§ Excerpt provided:
=== Section Start ===

Category Archives: Architecture

January Thoughts

Cambridge looks pretty good in the snow, but the pavements get alarmingly icy after a while. But it is curious how attractive it makes everything look, different cleaner, more unified. The melting of the snow has left all the fields around Cambridge very wet and the Cam fairly high.

I have been working on my forthcoming book The English Country House Drawing Room, which I am enjoying hugely, tracing the elusive origins of this important room type in inventories and other sources; the book will also include a selection of important drawing rooms in English country houses newly photographed.

Another project took me to the research department of the Imperial War Museum reading the correspondence of a first war officer Lt Col Herbert Trevor, who wrote regular letters home to his parents, Sir Francis and Lady Trevor, I am looking for the references to his home, but am immensely moved by the evidence of a life of full of action, promise and a sense of courage, dreadfully wasted when he is killed in 1917.

One of the threads I followed was the story of the horses he took out from Oxfordshire, and whose health and condition are frequently referred to until they were both killed by the same shell. His parents send out two dogs, who find life at the front quite hard, but are useful ratters. One is smuggled out in a general’s kit bag; much care is taken in trying to get the dogs home.

The handwriting gets increasingly looser as the young officer becomes more and more tired by endless trench warfare, and then a last note to his parents, I am well; then the notice of his death in action. What a terrible waste it all seems nearly a hundred years later. There is something very personal about the letters; it is a privilege to read them. I feel humbled.

Best Play: saw Chekhov’s Uncle Vanya at the Vaudeville with Sam West and Anna Friel, hugely enjoyed.

Recent articles: The Liberal Use of Colour: the history of the National Liberal Club and Anyone for Drinks in the Library, both in Country Life magazine.

New Book: pleased to announce the publication of Moggerhanger Park, which I have co-edited with Jane Brown with essays by a group of distinguished authors on the history of this important Sir John Soane designed house

New York, Philly and Milwaukee

Much public speaking in recent weeks, including contributing to the Attingham Trust’s 60 anniversary conference, in which I raised the issue of the future of the sector of historic house museums in local authority ownership, many worrying stories around, and yet I think these include some very important houses and collections and collectively are a major player; a week later I contributed to a debate on “preservation v modernization” at the Battle of Ideas at the Barbican; the latter an especially lively debate, the audience, young and London biased overwhelming not enthusiastic for preservation – at least they said they weren’t; mind you the one person who put his hand for preservation was one of the youngest in the room.

=== Section End ===

§ Exercise:
Use the blog page on architecture to answer these short questions.
(a) In which year was Lt Col Herbert Trevor killed?
(b) At which theater was Chekhov's Uncle Vanya seen?
(c) With whom was Moggerhanger Park co-edited?

§ Dataset extract:
=== Section Start ===

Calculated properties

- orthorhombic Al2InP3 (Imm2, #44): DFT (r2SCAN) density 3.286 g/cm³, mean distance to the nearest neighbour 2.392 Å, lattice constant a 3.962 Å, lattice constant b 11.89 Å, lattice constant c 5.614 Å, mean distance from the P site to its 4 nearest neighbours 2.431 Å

=== Section End ===
=== Section Start ===

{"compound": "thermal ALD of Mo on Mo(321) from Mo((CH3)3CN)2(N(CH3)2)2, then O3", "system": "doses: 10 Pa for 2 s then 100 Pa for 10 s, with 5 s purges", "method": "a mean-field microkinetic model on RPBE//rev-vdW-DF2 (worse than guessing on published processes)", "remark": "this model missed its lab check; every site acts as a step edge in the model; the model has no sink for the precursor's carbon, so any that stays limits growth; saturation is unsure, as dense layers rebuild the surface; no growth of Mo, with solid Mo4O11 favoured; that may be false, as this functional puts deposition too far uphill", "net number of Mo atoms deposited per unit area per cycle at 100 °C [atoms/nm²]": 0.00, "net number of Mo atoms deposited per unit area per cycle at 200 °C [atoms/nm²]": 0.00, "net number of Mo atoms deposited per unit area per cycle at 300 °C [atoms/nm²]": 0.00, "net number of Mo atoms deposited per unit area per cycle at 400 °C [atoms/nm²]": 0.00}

=== Section End ===

§ Your response:
(a) 1917
(b) The Vaudeville
(c) Jane Brown